§ What is being asked
Could you return each line below without altering a word?

§ Material provided
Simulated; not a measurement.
{"formula": "Mg2Hf2Rh3", "space_group": "R-3m", "property": "orbital make-up of the electronic states", "method": {"name": "r²SCAN, with Löwdin's projections of the states", "program": "our DFT code", "known_error": "In our tests on 61 crystals, our DFT code and VASP agreed within 0.05 eV on a centre and 1 point on a share nine times in ten, but another choice of orbitals often changes a share by 10 to 60% of itself, and typically moves a centre by 0.1 eV, or by 0.3 for an early metal's d and 0.7 for a metal's p."}, "notes": ["Our DFT code projects the states on free atoms' orbitals, made orthogonal by Löwdin's method, and our own script averages over energy, so counts and shares are approximate.", "A shell's centre is the mean energy of the middle 80% of its filled states, over all its element's atoms, and its marks are the means around their 10% and 90% points. Its count includes its share of the bonds, so a formally empty shell has one too.", "Energies are from the Fermi level, and states are counted down to −12 eV, or −17 for Hf 5d. A shell may have gaps between its marks, so its centre is a mean and needn't be a level. Weight in a distant band can pull a mark far out, and the centre too.", "Densities of states are of both spins, and are converged to about 5%, except beside narrow peaks and in dips. Those at the Fermi level are averaged over about 0.1 eV, so beside a steep edge they take in its tail.", "The rest of the states lies in shells that aren't named, such as most elements' outer s, or in no orbital, as between the atoms. Most metals' empty p shells aren't projected on, so their neighbours' counts and shares take in part of that weight.", "These states are calculated without spin–orbit coupling, which would split Hf 5d."], "structure": {"cell": {"a": 4.528, "c": 21.406}, "sites": [["Mg", "6c", 0, 0, 0.1312], ["Hf", "6c", 0, 0, 0.3819], ["Rh", "3a", 0, 0, 0], ["Rh", "6c", 0, 0, 0.2584]], "relaxed_in": "r²SCAN", "starting_structure": "a calculated one from the Alexandria database"}, "values": {"filled_shells": {"Hf 5d": {"electrons_per_atom": 3.0, "centre_eV": -2.77, "lower_mark_eV": -4.6, "upper_mark_eV": -0.4}, "Rh 4d": {"electrons_per_atom": 8.5, "centre_eV": -2.77, "lower_mark_eV": -4.3, "upper_mark_eV": -1.4}}, "states_at_the_fermi_level_per_eV_per_atom": 0.52, "mean_states_per_eV_per_atom_in_ranges_from_the_fermi_level": {"−1.5 to 0 eV": 0.58, "−0.3 to 0 eV": 0.51, "0 to 0.3 eV": 0.47, "0 to 1.5 eV": 0.44}, "shares_at_the_fermi_level_percent": {"Hf 5d": 42, "Rh 4d": 21, "the rest": 37}, "states_at_the_fermi_level_per_eV_per_atom_of_its_element": {"Hf 5d": 0.77, "Rh 4d": 0.26}}, "ground_state": {"method": "r²SCAN", "program": "our DFT code", "energy_above_hull_meV_per_atom": 60, "magnetic_order": "none"}, "notes_on_the_results": {"notes": ["Within 1.5 eV of the Fermi level the density of states, per eV and atom and averaged over about 0.1 eV, is highest (1.27) at the lower end of that range. Within 1.5 eV of the Fermi level it is lowest (0.29) at +1.05 eV."]}, "run_times": {"this_property": ["Our DFT code, r²SCAN single point with density of states (7 atoms, 9×9×9 k-mesh, 17×17×17 k-mesh for the density of states): 23 s on 16 vCPUs (AMD EPYC)."]}}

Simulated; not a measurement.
{"formula": "Pd8In2As", "space_group": "Immm", "property": "plasma frequency and Fermi velocity", "method": {"name": "r²SCAN", "program": "The DFT code and BoltzTraP2 26.3.1", "known_error": "In our tests on 28 metals, its plasma frequencies missed the measured ones by 13% in the median and were mostly too high, most of all in the magnets Fe and FeSn, at 1.7 and 2.6 times the measured."}, "notes": ["BoltzTraP2 interpolated the bands from 1331 irreducible k-points. The sums over the Fermi surface are at 300 K, without spin–orbit coupling. The plasma frequency is Drude's, unscreened. All electrons are taken to have one mean free path λ, which isn't calculated. Correlations that make electrons heavier are left out."], "structure": {"cell": {"a": 4.551, "b": 5.748, "c": 13.666}, "sites": [["Pd", "4g", 0, 0.2478, 0], ["Pd", "4i", 0, 0, 0.1847], ["Pd", "8l", 0, 0.242, 0.3627], ["In", "4j", 0.5, 0, 0.3165], ["As", "2b", 0, 0.5, 0.5]], "relaxed_in": "r²SCAN", "starting_structure": "a calculated one from the Alexandria database"}, "values": {"plasma_frequency_eV": 4.51, "rms_fermi_velocity_1e5_m_per_s": 5.6, "resistivity_times_mean_free_path_1e-16_ohm_m2": 14.4, "lowest_plasma_frequency_eV": 3.71, "highest_plasma_frequency_eV": 5.17, "resistivity_times_mean_free_path_along_best_axis_1e-16_ohm_m2": 10.4, "resistivity_times_mean_free_path_along_worst_axis_1e-16_ohm_m2": 22.1}, "ground_state": {"method": "r²SCAN", "program": "dft", "energy_above_hull_meV_per_atom": 70, "magnetic_order": "none"}, "notes_on_the_results": {"notes": ["The plasma frequency is 5.17 eV along a, 4.52 along c and 3.71 along b, with a root mean square of 4.51. On their own k-mesh, these sums have 0.40 states per eV and atom at the Fermi level.", "The resistivity times λ is 10.4 × 10⁻¹⁶ Ω m² along a, 14.8 along c and 22.1 along b, with a harmonic mean of 14.4.", "The remaining notes are on the crystal's structure and ground state.", "Another structure of this formula, one built by analogy with a form of Pt₈In₂As, in space group P4/mmm, lies 64 meV per atom below the crystal."]}, "run_times": {"this_property": ["r²SCAN single point with band energies, 8 runs (11 atoms, 240 k-points): from 11 s (bands at 79 k-points) to 94 s (bands at 665 k-points) on 16 vCPUs (Intel Xeon), summing to 5.9 min.", "BoltzTraP2, band interpolation and Boltzmann transport, 4 runs (11 atoms, 6 bands): from 7 s (484 irreducible k-points) to 14 s (1,331 irreducible k-points) on 4 vCPUs (AMD EPYC), summing to 37 s.", "Together these used 97 vCPU-minutes."]}}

§ Written solution
Simulated; not a measurement.
{"formula": "Mg2Hf2Rh3", "space_group": "R-3m", "property": "orbital make-up of the electronic states", "method": {"name": "r²SCAN, with Löwdin's projections of the states", "program": "our DFT code", "known_error": "In our tests on 61 crystals, our DFT code and VASP agreed within 0.05 eV on a centre and 1 point on a share nine times in ten, but another choice of orbitals often changes a share by 10 to 60% of itself, and typically moves a centre by 0.1 eV, or by 0.3 for an early metal's d and 0.7 for a metal's p."}, "notes": ["Our DFT code projects the states on free atoms' orbitals, made orthogonal by Löwdin's method, and our own script averages over energy, so counts and shares are approximate.", "A shell's centre is the mean energy of the middle 80% of its filled states, over all its element's atoms, and its marks are the means around their 10% and 90% points. Its count includes its share of the bonds, so a formally empty shell has one too.", "Energies are from the Fermi level, and states are counted down to −12 eV, or −17 for Hf 5d. A shell may have gaps between its marks, so its centre is a mean and needn't be a level. Weight in a distant band can pull a mark far out, and the centre too.", "Densities of states are of both spins, and are converged to about 5%, except beside narrow peaks and in dips. Those at the Fermi level are averaged over about 0.1 eV, so beside a steep edge they take in its tail.", "The rest of the states lies in shells that aren't named, such as most elements' outer s, or in no orbital, as between the atoms. Most metals' empty p shells aren't projected on, so their neighbours' counts and shares take in part of that weight.", "These states are calculated without spin–orbit coupling, which would split Hf 5d."], "structure": {"cell": {"a": 4.528, "c": 21.406}, "sites": [["Mg", "6c", 0, 0, 0.1312], ["Hf", "6c", 0, 0, 0.3819], ["Rh", "3a", 0, 0, 0], ["Rh", "6c", 0, 0, 0.2584]], "relaxed_in": "r²SCAN", "starting_structure": "a calculated one from the Alexandria database"}, "values": {"filled_shells": {"Hf 5d": {"electrons_per_atom": 3.0, "centre_eV": -2.77, "lower_mark_eV": -4.6, "upper_mark_eV": -0.4}, "Rh 4d": {"electrons_per_atom": 8.5, "centre_eV": -2.77, "lower_mark_eV": -4.3, "upper_mark_eV": -1.4}}, "states_at_the_fermi_level_per_eV_per_atom": 0.52, "mean_states_per_eV_per_atom_in_ranges_from_the_fermi_level": {"−1.5 to 0 eV": 0.58, "−0.3 to 0 eV": 0.51, "0 to 0.3 eV": 0.47, "0 to 1.5 eV": 0.44}, "shares_at_the_fermi_level_percent": {"Hf 5d": 42, "Rh 4d": 21, "the rest": 37}, "states_at_the_fermi_level_per_eV_per_atom_of_its_element": {"Hf 5d": 0.77, "Rh 4d": 0.26}}, "ground_state": {"method": "r²SCAN", "program": "our DFT code", "energy_above_hull_meV_per_atom": 60, "magnetic_order": "none"}, "notes_on_the_results": {"notes": ["Within 1.5 eV of the Fermi level the density of states, per eV and atom and averaged over about 0.1 eV, is highest (1.27) at the lower end of that range. Within 1.5 eV of the Fermi level it is lowest (0.29) at +1.05 eV."]}, "run_times": {"this_property": ["Our DFT code, r²SCAN single point with density of states (7 atoms, 9×9×9 k-mesh, 17×17×17 k-mesh for the density of states): 23 s on 16 vCPUs (AMD EPYC)."]}}

Simulated; not a measurement.
{"formula": "Pd8In2As", "space_group": "Immm", "property": "plasma frequency and Fermi velocity", "method": {"name": "r²SCAN", "program": "The DFT code and BoltzTraP2 26.3.1", "known_error": "In our tests on 28 metals, its plasma frequencies missed the measured ones by 13% in the median and were mostly too high, most of all in the magnets Fe and FeSn, at 1.7 and 2.6 times the measured."}, "notes": ["BoltzTraP2 interpolated the bands from 1331 irreducible k-points. The sums over the Fermi surface are at 300 K, without spin–orbit coupling. The plasma frequency is Drude's, unscreened. All electrons are taken to have one mean free path λ, which isn't calculated. Correlations that make electrons heavier are left out."], "structure": {"cell": {"a": 4.551, "b": 5.748, "c": 13.666}, "sites": [["Pd", "4g", 0, 0.2478, 0], ["Pd", "4i", 0, 0, 0.1847], ["Pd", "8l", 0, 0.242, 0.3627], ["In", "4j", 0.5, 0, 0.3165], ["As", "2b", 0, 0.5, 0.5]], "relaxed_in": "r²SCAN", "starting_structure": "a calculated one from the Alexandria database"}, "values": {"plasma_frequency_eV": 4.51, "rms_fermi_velocity_1e5_m_per_s": 5.6, "resistivity_times_mean_free_path_1e-16_ohm_m2": 14.4, "lowest_plasma_frequency_eV": 3.71, "highest_plasma_frequency_eV": 5.17, "resistivity_times_mean_free_path_along_best_axis_1e-16_ohm_m2": 10.4, "resistivity_times_mean_free_path_along_worst_axis_1e-16_ohm_m2": 22.1}, "ground_state": {"method": "r²SCAN", "program": "dft", "energy_above_hull_meV_per_atom": 70, "magnetic_order": "none"}, "notes_on_the_results": {"notes": ["The plasma frequency is 5.17 eV along a, 4.52 along c and 3.71 along b, with a root mean square of 4.51. On their own k-mesh, these sums have 0.40 states per eV and atom at the Fermi level.", "The resistivity times λ is 10.4 × 10⁻¹⁶ Ω m² along a, 14.8 along c and 22.1 along b, with a harmonic mean of 14.4.", "The remaining notes are on the crystal's structure and ground state.", "Another structure of this formula, one built by analogy with a form of Pt₈In₂As, in space group P4/mmm, lies 64 meV per atom below the crystal."]}, "run_times": {"this_property": ["r²SCAN single point with band energies, 8 runs (11 atoms, 240 k-points): from 11 s (bands at 79 k-points) to 94 s (bands at 665 k-points) on 16 vCPUs (Intel Xeon), summing to 5.9 min.", "BoltzTraP2, band interpolation and Boltzmann transport, 4 runs (11 atoms, 6 bands): from 7 s (484 irreducible k-points) to 14 s (1,331 irreducible k-points) on 4 vCPUs (AMD EPYC), summing to 37 s.", "Together these used 97 vCPU-minutes."]}}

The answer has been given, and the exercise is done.